2

I'm trying to load xlsx files using pyodide. I able to load xls files correctly using the following code:

response = await fetch('${fileUrl}')
js_buffer = await response.arrayBuffer()
dFrame = pd.read_excel(BytesIO(js_buffer.to_py()))

However, it fails when I try to pass an xlsx file. I am not sure what's causing it. Here are potential issues that I already struck-out after testing:

  1. "openpyxl" not properly loaded - I used micropip to load openpyxl, and pd.read_excel('filename.xlsx') works when I manually place a valid xlsx file in the memory. So this isn't the issue.

Thanks for the help.

ste_kwr
  • 820
  • 1
  • 5
  • 21
  • 1
    Do you mean when you pass the URL of the file directly to `pd.read_excel`? – rth Nov 15 '21 at 16:53
  • Neither works. Passing the URL, or passing the above function.

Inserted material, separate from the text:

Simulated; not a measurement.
{"formula": "Ca3Pt5Ga6", "space_group": "Pmmn", "property": "orbital make-up of the electronic states", "method": {"name": "r²SCAN, with Löwdin's projections of the states", "program": "our DFT code", "known_error": "In our tests on 61 crystals, our DFT code and VASP agreed within 0.05 eV on a centre and 1 point on a share nine times in ten, but another choice of orbitals often changes a share by 10 to 60% of itself, and typically moves a centre by 0.1 eV, or by 0.3 for an early metal's d and 0.7 for a metal's p."}, "notes": ["Our DFT code projects the states on free atoms' orbitals, made orthogonal by Löwdin's method, and our own script averages over energy, so counts and shares are approximate.", "A shell's centre is the mean energy of the middle 80% of its filled states, over all its element's atoms, and its marks are the means around their 10% and 90% points. Its count includes its share of the bonds, so a formally empty shell has one too.", "Energies are from the Fermi level, and states are counted down to −12 eV, or −17 for Ga 4s and Ga 4p. A shell may have gaps between its marks, so its centre is a mean and needn't be a level. Weight in a distant band can pull a mark far out, and the centre too.", "Densities of states are of both spins, and are converged to about 5%, except beside narrow peaks and in dips. Those at the Fermi level are averaged over about 0.1 eV, so beside a steep edge they take in its tail.", "The rest of the states lies in shells that aren't named, such as most elements' outer s, or in no orbital, as between the atoms. Most metals' empty p shells aren't projected on, so their neighbours' counts and shares take in part of that weight.", "The empty d shell of Ca is projected on for the shares, and not for the counts.", "The d shell of Ca is wide enough to take in part of the neighbours' states, so its weight at the Fermi level can be too high.", "These states are calculated without spin–orbit coupling, which would split Pt 5d."], "structure": {"origin_choice": 2, "cell": {"a": 4.237, "b": 12.819, "c": 9.356}, "sites": [["Ca", "2a", 0.25, 0.25, 0.2412], ["Ca", "4e", 0.25, 0.5543, 0.249], ["Pt", "2a", 0.25, 0.25, 0.7002], ["Pt", "4e", 0.25, 0.134, 0.9646], ["Pt", "4e", 0.25, 0.591, 0.6298], ["Ga", "2b", 0.25, 0.75, 0.08], ["Ga", "2b", 0.25, 0.75, 0.4637], ["Ga", "4e", 0.25, 0.0967, 0.5194], ["Ga", "4e", 0.25, 0.5675, 0.9077]], "relaxed_in": "r²SCAN", "starting_structure": "a calculated one from the Alexandria database"}, "values": {"filled_shells": {"Pt 5d": {"electrons_per_atom": 9.1, "centre_eV": -3.55, "lower_mark_eV": -5.2, "upper_mark_eV": -2.1}, "Ga 4s": {"electrons_per_atom": 1.3, "centre_eV": -6.75, "lower_mark_eV": -9.4, "upper_mark_eV": -1.6}, "Ga 4p": {"electrons_per_atom": 2.3, "centre_eV": -3.49, "lower_mark_eV": -7.4, "upper_mark_eV": -0.5}}, "states_at_the_fermi_level_per_eV_per_atom": 0.47, "mean_states_per_eV_per_atom_in_ranges_from_the_fermi_level": {"−1.5 to 0 eV": 0.38, "−0.3 to 0 eV": 0.43, "0 to 0.3 eV": 0.42, "0 to 1.5 eV": 0.34}, "shares_at_the_fermi_level_percent": {"Ga 4p": 45, "Pt 5d": 21, "Ca 3d": 16, "Ga 4s": 7, "the rest": 10}, "states_at_the_fermi_level_per_eV_per_atom_of_its_element": {"Ca 3d": 0.35, "Pt 5d": 0.28, "Ga 4s": 0.078, "Ga 4p": 0.5}}, "ground_state": {"method": "r²SCAN", "program": "our DFT code", "energy_above_hull_meV_per_atom": 20, "magnetic_order": "none"}, "notes_on_the_results": {"notes": ["Within 1.5 eV of the Fermi level the density of states, per eV and atom and averaged over about 0.1 eV, is highest (0.47) at the Fermi level. Within 1.5 eV of the Fermi level it is lowest (0.21) at the upper end of that range."]}, "run_times": {"this_property": ["Our DFT code, r²SCAN single point with density of states, 2 runs (28 atoms, 108 k-points, 560-point k-mesh for the density of states): 2.5 min each on 16 vCPUs (Intel Xeon).", "Of these, the runs added for the analysis of the shells (methods run: r²SCAN) used 41 vCPU-minutes.", "Of these, the runs added for the analysis of the Fermi level (methods run: r²SCAN) used 41 vCPU-minutes.", "A calculation may also rest on runs that weren't added for it."]}}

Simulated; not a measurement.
{"formula": "SbSBr", "space_group": "Pnma", "property": "relaxed structure and formation energy", "method": {"name": "r²SCAN+rVV10", "program": "our DFT code", "known_error": "On crystals of molecules or chains in our tests, it missed measured formation enthalpies by 0.07 eV per atom and volumes by 3% on average. Its competing phases and elements may have used any of our builds. Put on one zero, their energies agreed within 0.13 meV per atom in nine of ten, but about one magnetic run in fifty ended in another state."}, "notes": ["The values with spin–orbit coupling rest on a further run, with no atom moved. All the others leave it out. In our tests on six compounds, our DFT code and VASP differed by 0.01 eV per atom on average in the coupling's effect on the formation energy.", "The hull is built from a list of measured and predicted phases of these elements, in the same method. Most of those were relaxed by a learned potential and then loosely by DFT, which in a few left the potential's cell as it was.", "The gap in r²SCAN+rVV10 is typically 20 to 30% too narrow, by our tests."], "structure": {"cell": {"a": 8.332, "b": 3.948, "c": 9.774}, "sites": [["Sb", "4c", 0.1199, 0.25, 0.1331], ["S", "4c", 0.339, 0.25, 0.4531], ["Br", "4c", 0.013, 0.25, 0.6762]], "relaxed_in": "r²SCAN+rVV10", "before_relaxation": {"source": "a calculated one from the Materials Project", "space_group": "Pna2_1", "cell": {"a": 8.781, "b": 10.221, "c": 4.014}, "sites": [["Sb", "4a", 0.1075, 0.1303, 0], ["S", "4a", 0.1574, 0.9579, 0.4915], ["Br", "4a", 0.0129, 0.6876, 0.9873]]}}, "values": {"formation_energy_eV_per_atom": -0.518, "energy_above_hull_meV_per_atom": 0, "cohesive_energy_eV_per_atom": 2.97, "band_gap_eV": 1.96, "gap_is_direct": false, "least_direct_gap_eV": 2.11, "density_g_per_cm3": 4.83, "volume_Å3_per_atom": 26.79, "magnetic_order": "none", "formation_energy_with_spin_orbit_eV_per_atom": -0.507, "band_gap_with_spin_orbit_eV": 1.88, "least_direct_gap_with_spin_orbit_eV": 2.01, "dimensions_of_bonding": 1, "is_polar": false, "nearest_neighbours_Å": {"Sb–S": 2.49, "Sb–Br": 2.93}, "neighbours": {"Sb": "3 S (1 at 2.49 and 2 at 2.67 Å) and 2 Br at 2.93 Å", "S": "3 Sb (1 at 2.49 and 2 at 2.67 Å)", "Br": "2 Sb at 2.93 Å (85° apart)"}, "shortest_distances_of_other_pairs_Å": {"Sb–Sb": 3.83}, "lowest_mixture_of_other_formulas": [{"formula": "Sb2S3", "space_group": "Pnma", "share_of_atoms": 0.556, "formation_energy_eV_per_atom": -0.319, "structure_is_from": "the Materials Project"}, {"formula": "SbBr3", "space_group": "Pnma", "share_of_atoms": 0.444, "formation_energy_eV_per_atom": -0.663, "structure_is_from": "the Materials Project"}], "energy_above_that_mixture_meV_per_atom": -46}, "measured": ["Measured at an unlisted temperature: a = 8.178 Å, b = 3.934 Å and c = 9.700 Å (Inushima, Journal of Physics and Chemistry of Solids 60, 587, 1999; COD 1521208). The relaxed volume is 3.0% larger. In the measured cell, the relaxed fractional coordinates put every atom within 0.03 Å of its measured place.", "The measured band gap is 2.2 eV, an indirect gap, at an unstated temperature, taken here to be of the form with space group Pnma (quoted by Butler et al., arXiv:1412.6929, 2014).", "A measured gap includes the effects of vibrations and of spin–orbit coupling, which usually narrow it, and an optical one is lower again by the exciton's binding. Where the gap is indirect, a value that isn't said to be direct or indirect may be the lowest direct gap.", "Measured: band gap 2.22 eV (SbSI type).", "Measured: band gap 2.2 eV.", "Measured: band gap 2.2 eV (single crystal, photoconductivity spectrum).", "Measured: density 4.94 g/cm³ (298 K, X-ray).", "Measured: optical gap 2.2 eV (approximate, light absorption).", "Measured: optical gap 2.22 eV (optical absorption).", "Measured: volume 26.75 Å³/atom (diffraction).", "Measured: volume 26.01 Å³/atom (diffraction).", "Measured: volume 26.18 Å³/atom (diffraction)."], "notes_on_the_results": {"notes": ["DFT reaches this structure both by itself and after a learned potential has taken the relaxation's first steps. No distortion of lower symmetry was looked for, except any that an order of spins or orbitals brings, so the crystal may be unstable against one.", "The crystal's relaxation began in space group Pna2_1 with 12 atoms in the primitive cell, and ended within 0.03 Å of the higher symmetry of space group Pnma.", "Through its 3 S and 2 Br, Sb shares edges with 4 Sb.", "The strongest bonds, judged by their lengths, form chains, and the shortest contact between those is S–Br at 3.48 Å.", "The formation energy is relative to rhombohedral Sb, orthorhombic S₈ and solid Br₂.", "No other structure of this formula was found to lie lower.", "No moments survive from a start with parallel spins.", "The band gap is indirect, from a point near k = (0, 0.22, 0) to a point near k = (0.25, 0, 0.33). The least direct gap lies at a point near k = (0.21, 0, 0.37). Here k is in the reciprocal axes of the conventional cell."]}, "run_times": {"relaxation_and_ground_state": ["The learned potential PET-MAD, first guess at the structure, which DFT may not use (12 atoms): 10 s on 4 vCPUs (AMD EPYC).", "Our DFT code, r²SCAN+rVV10 single point, 3 runs (12 atoms): from 8 s (20 k-points) to 43 s (36 k-points, spin-polarised) on 4 vCPUs (AMD EPYC), summing to 90 s.", "Our DFT code, r²SCAN+rVV10 relaxation, 2 runs (12 atoms): 10 s (126 k-points, 2 steps) and 16 s (36 k-points, 10 steps) on 16 vCPUs (AMD EPYC).", "Our DFT code, r²SCAN+rVV10 relaxation, 2 runs (12 atoms): 18 s (16 k-points, 7 steps) and 64 s (20 k-points, 8 steps) on 4 vCPUs (AMD EPYC).", "Our DFT code, r²SCAN+rVV10 single point with band energies, 2 runs (12 atoms, 36 k-points): 9 s (bands at 69 k-points) and 9 s (bands at 33 k-points) on 16 vCPUs (AMD EPYC).", "Our DFT code, r²SCAN+rVV10 single point with band energies (12 atoms, 36 k-points, bands at 7 k-points): 9 s on 4 vCPUs (AMD EPYC).", "Our DFT code, r²SCAN+rVV10+SOC single point with band energies (12 atoms, 20 k-points, bands at 15 k-points): 26 s on 16 vCPUs (Intel Xeon).", "Together these used 31 vCPU-minutes."]}}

Even passing a remote online URL doesn't work. – ste_kwr Nov 15 '21 at 17:09
  • do you know where it fails ? The file gets downloaded and can be seen in the pyodide file system ? Then check the version of openpyxl maybe ? – Sylvain Nov 15 '21 at 20:24
  • It fails in the very last step of loading the file, though I was able to load the file directly using openpyxl and then convert it to dataframe which works. Added solution below. – ste_kwr Nov 16 '21 at 04:19

1 Answers1

2

So, I'm still not sure why directly read_excel or Excelfile functions don't work (especially since they just call openpyxl anyway), but I was able to get it to work by opening the file using openpyxl and then converting it to a dataframe. Working code below:

      response = await fetch('${fileUrl}')
      js_buffer = await response.arrayBuffer()
      wb = openpyxl.load_workbook(BytesIO(js_buffer.to_py()), data_only = True)
      ws = wb.worksheets[0]
      excel_data = ws.values
      columns = next(excel_data)[0:]
      dFrame = pd.DataFrame(excel_data , columns=columns)
ste_kwr
  • 820
  • 1
  • 5
  • 21